Calculating and displaying the far-field radiation pattern of a parabolic antenna using Julia. The case of why Julia must be a part of the engineering syllabus...

To calculate the far-field radiation pattern of a parabolic antenna, we model the aperture as a circular disk. In the far-field (Fraunhofer region), the radiation pattern is essentially the Fourier Transform of the aperture's field distribution. For a uniform circular aperture, this results in the Airy Pattern.

Parabolic Antenna Pattern in Julia

This implementation uses SpecialFunctions.jl for the Bessel function calculations and Plots.jl for visualization.

The Physics

The normalized electric field pattern $E(\theta)$ for a circular aperture of diameter $D$ is:

$$E(\theta) = \left| \frac{2 J_1(k a \sin \theta)}{k a \sin \theta} \right|$$

Where:

• $a = D/2$ (Aperture radius)

• $k = 2\pi / \lambda$ (Wavenumber)

• $J_1$ is the first-order Bessel function of the first kind.

The Julia code...

using SpecialFunctions

using Plots

# --- Parameters ---

f = 10e9 # Frequency (10 GHz)

c = 3e8 # Speed of light (m/s)

D = 1.0 # Diameter of the dish (m)

λ = c / f # Wavelength

k = 2π / λ # Wavenumber

a = D / 2 # Radius

# --- Pattern Calculation ---

# We calculate θ from -10 to 10 degrees to see the main lobe and side lobes

theta_deg = range(-10, 10, length=1000)

theta_rad = deg2rad.(theta_deg)

function calculate_pattern(θ)

if θ == 0

return 1.0 # Limit of 2*J1(x)/x as x -> 0 is 1

end

u = k * a * sin(θ)

return abs(2 * besselj1(u) / u)

end

# Calculate field and convert to Power in Decibels (dB)

E_field = [calculate_pattern(t) for t in theta_rad]

Power_dB = 20 .* log10.(E_field)

# Ensure we don't plot -Infinity for zeros

Power_dB = clamp.(Power_dB, -60, 0)

# --- Plotting ---

p = plot(theta_deg, Power_dB,

title="Far-Field Radiation Pattern (Parabolic Antenna)",

xlabel="Angle θ (degrees)",

ylabel="Relative Power (dB)",

label="Uniform Circular Aperture",

lw=2,

grid=true,

ylim=(-60, 5))

display(p)

wait()

And the output looks like the following...

The Case for Julia in the Engineering Syllabus

Julia isn't just "another language"; it is a paradigm shift specifically optimized for the technical mind.

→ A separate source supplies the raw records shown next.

Simulation summary

| Formula | Symmetry | Theory | Remark | Result | expt. |
|---|---|---|---|---|---|
| AlV4S8 | F-43m | LAK | - | V spin moment 1.60 μB | - |
| α-BeCl2 | Ibam | revTPSS | it relaxed far from the starting structure | average volume per atom 35.2 A^3/atom | volume 22.58 Å³/atom (diffraction) |
| mohite (SnCu2S3) | - | optB86b-vdW | - | computed band-gap energy 0.00 eV | - |
| spinel Sn3N4 | Fd-3m | optB88-vdW | - | elastic tensor component C33 245 GPa; elastic tensor component C44 125 GPa; elastic tensor component C66 125 GPa | - |
| tetragonal Na3PS4 | - | rVV10 | - | formation energy from the elements -0.95 eV atom⁻¹ | - |
| MoI2 | Cmce | RPBE | it relaxed far from the starting structure | Mo spin moment 0.00 μB | - |
| 3C-SiC | - | r2SCAN0 | - | a 4.337 angstrom | a = 4.358 Å (β) |
| CuY | Pm-3m | rVV10 | - | average volume per atom 21.2 A^3/atom | - |
| Pb3BiP3O12 | Cc | HSE06, corrected for spin-orbit coupling | - | computed Eg (direct) 4.29 eV | - |
| Li2O | Fm-3m | HSE06+D3 | - | computed Eg (direct) 7.82 eV | - |
| LiH3Se2O6 | Pc | DFT-LDA | - | formation energy from the elements -1.33 eV atom⁻¹ | formation enthalpy -1371.7 kJ/mol, or -1.1847 eV/atom (single crystal, 298.15 K, solution calorimetry) |
| ZnNd2BaO5 | I4/mcm | RPBE | 4f levels left out | computed band-gap energy 3.18 eV | - |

Here is why it belongs in the modern engineering curriculum:

I. Solving the "Two-Language Problem"

Traditionally, engineers are forced to learn two worlds:

1. Python/MATLAB for rapid prototyping and intuition.

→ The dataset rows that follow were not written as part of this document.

Calculated properties

ScNbSi (P4/nmm) by LDA (remark: doubtful: the average over energy may be far from the value at the Fermi level itself, and can even change the other way) -> D(E) averaged from about 0.4 eV below to about 0.4 eV above EF 0.804 states/eV per atom
LaInZnTe3 (P21/m, no. 11) by r2SCAN -> bulk elastic modulus 20 GPa
ScAgP2Se6, Te_Se center in a sheet, 1 out of 18 by HSE06 -> calculated max. energy gap near EF 2.560 eV, calculated gap between the highest occupied and lowest unoccupied levels 2.560 eV
GaTeSiAs (P3m1, no. 156), 2D slab, 4L by r2SCAN+D4 (remark: doubtful) -> VBM depth below vacuum 5.5 eV
MgTiFe4 (F-43m), Mn substituting for Mg, 1 in 4 by r2SCAN+rVV10 (remark: doubtful) -> D(E) averaged from about 0.4 eV below to about 0.4 eV above EF 0.739 states/eV per atom, spin polarization ratio near the Fermi energy -42.58 %, cell spin magnetic moment 34.37 μB, maximum local spin moment 3.664 μB
NbMoNi2Al4 (P-4m2, no. 115), neutral Mo_Al center (next to 4 Al, 2 Mo, 2 Nb and 4 Ni), 32-atom supercell by PBEsol -> D(E) averaged from about 0.4 eV below to about 0.4 eV above EF 0.838 states/eV per atom
Ca2Pd2Cu (C2/m, no. 12), Ni_Pd center, 1 out of 12 by r2SCAN -> lattice constant a 7.013 Å, lattice constant b 8.569 Å, c-axis length 4.267 Å, average distance from the dopant site to its 10 nearest neighbors 2.834 Å, relative change in volume per atom -0.836 %
Y5ScIn2N2 (I4/mmm, no. 139) by PBEsol -> D(E) averaged from about 0.4 eV below to about 0.4 eV above EF 0.408 states/eV per atom, Sc3InN–Y3InN mixing energy (Pm-3m endmembers as reference) 13.15 meV per atom
Pt2AuZn6 (C2/m, no. 12) by PBEsol -> θD^el 266.8 K
Sr2CaAu (Cmcm, no. 63), Y_Ca center, 1 out of 6 by HSE06 (remark: doubtful: it includes the strain energy of another functional's geometry) -> substitution energy 0.5 eV
IrSn4 (P4/nbm, no. 125) by r2SCAN -> volume 23 Å³ per atom [lab value: IrSn4 (I41/acd): volume = 22.66 Å³/atom (diffraction)]
Y4Pd2Ag (R-3m, no. 166), (10-11)-oriented surface, 8.4 Å thick by r2SCAN -> D(E) averaged from about 0.2 eV below to about 0.2 eV above EF 0.857 states/eV per atom
MgHg4Te5 (R3m), (010) surface, 4.6 Å film by HISS -> EA 3.4 eV
Pt7Cu (Fm-3m, no. 225), Al_Pt center (next to 12 Pt), 1 out of 28 by PBEsol -> lattice constant a 7.753 Å, average distance from the dopant site to its 12 nearest neighbors 2.709 Å, relative change in volume per atom -0.350 %
NbPtCu4 (F-43m, no. 216), Zn_Cu center, 1 out of 16 by MACE-MPA-0 (machine-learned potential) -> substitution energy -0.2 eV
Ru4FeIr4 (I4/mmm, no. 139), (110)-oriented surface, 11.3 Å thick by PBEsol -> workfunction 5.3 eV
SrLaAuSTe2 (Cmcm, no. 63), (010)-oriented surface, 14.4 Å thick by HISS+SOC -> calculated bandgap 1.4 eV
Ga4AlN2As3 (R3m) by HISS -> calculated bandgap 0.0 eV
YCu11Zn (P-1, no. 2), neutral v_Cu center (next to 10 Cu), 26-atom supercell by r2SCAN -> D(E) averaged from about 0.4 eV below to about 0.4 eV above EF 0.358 states/eV per atom
Sc4CoPd2Zn (R-3m, no. 166), neutral v_Co center, 32-atom supercell by PBEsol -> D(E) averaged from about 0.4 eV below to about 0.4 eV above EF 0.740 states/eV per atom
RuRhCoAl (P3m1, no. 156), (11-20)-oriented surface, 4.1 Å thick by LDA -> magnetization M 0.6 μB/atom
HgGeS (P3m1, no. 156), (11-20)-oriented surface, 10.7 Å thick by r2SCAN+SOC (remark: doubtful: it includes the strain energy of another functional's geometry) -> surface energy per unit area 0.2 J/m^2
Au3Sn2Sb2 (C2/m), Li substituting for Au (7-fold site), 1 in 12 by r2SCAN -> substitution energy -0.2 eV
AlB3P4 (R3m, no. 160), neutral B_P center (site 3 of 4), 32-atom simulation cell, with respect to the elemental phases by PBEsol -> defect formation enthalpy ΔHf 0.6 eV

2. C++/Fortran for the heavy-duty performance required in CFD, structural analysis, or real-time control systems.

Julia bridges this gap. It provides the high-level syntax of Python with the execution speed of C. Teaching Julia allows students to spend more time on engineering logic and less time on memory management or rewriting code for production.

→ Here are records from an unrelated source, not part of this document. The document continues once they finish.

Computed values

Q: What does DFT-PBEsol give for a neutral Hf self-interstitial (Hf<sub>i</sub>) in HfPtBi in I4mm, tetragonal (27-atom cell, from the pure elements) (remark: doubtful: it includes the strain energy of another functional's geometry)?
A: The defect formation enthalpy ΔH<sub>f</sub> is 1.52 eV.

Q: What does rev-vdW-DF2 give for a neutral O vacancy defect (Vac<sub>O</sub>) in CrOCl in Pmmn, orthorhombic (24-atom cell, from the pure elements)?
A: The defect formation enthalpy ΔH<sub>f</sub> is 4.98 eV.

Q: What does DFT (LDA) give for neutral interstitial Li (Li<sub>i</sub>) in GaAs (32-atom cell, Ga-rich) (remark: doubtful: it includes the strain energy of another functional's geometry)?
A: The defect formation enthalpy ΔH<sub>f</sub> is 0.05 eV.

Q: What does PET-OMAD-S (machine-learned potential) give for a neutral Se self-interstitial (Se<sub>i</sub>) in Mg<sub>4</sub>P<sub>2</sub>Se in P4/mmm, tetragonal (28-atom cell, from the pure elements)?
A: The defect formation enthalpy ΔH<sub>f</sub> is -2.75 eV.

II. Mathematical Syntax as a First-Class Citizen

In Julia, the code looks like the textbook. You can use Unicode characters ($\pi$, $\lambda$, $\theta$) directly. For a student, the cognitive load of translating a formula from a paper to a script is significantly reduced.

Example: In Python, you write math.sqrt(math.pi). In Julia, you can literally write √π.

III. Multiple Dispatch: The Engineer's OOP

Standard Object-Oriented Programming (OOP) is often a poor fit for mathematics. Math is naturally polymorphic—the way you multiply a scalar by a vector is different from a matrix by a vector, yet the operation "multiply" is conceptually the same.

Julia's Multiple Dispatch handles this naturally. It allows engineers to write generic code that works across different data types (complex numbers, dual numbers for automatic differentiation, etc.) without the architectural "boilerplate" of classic Java or C++.

IV. The SciML Ecosystem

The future of engineering is Scientific Machine Learning. Tools like DifferentialEquations.jl and ModelingToolkit.jl allow students to perform acausal modeling—defining the physics (ODEs/PDEs) and letting the compiler handle the optimization and solving. This moves the syllabus focus from "how to write an Euler solver" to "how to model a complex physical system."

Conclusion

Every engineering graduate should leave university fluent in a language that lets them think in math and run at machine speed. Julia is that language. It is not “just another tool” — it is the future of technical computing, and the sooner it enters the core syllabus (alongside Python/Matlab), the more competitive our engineers will be.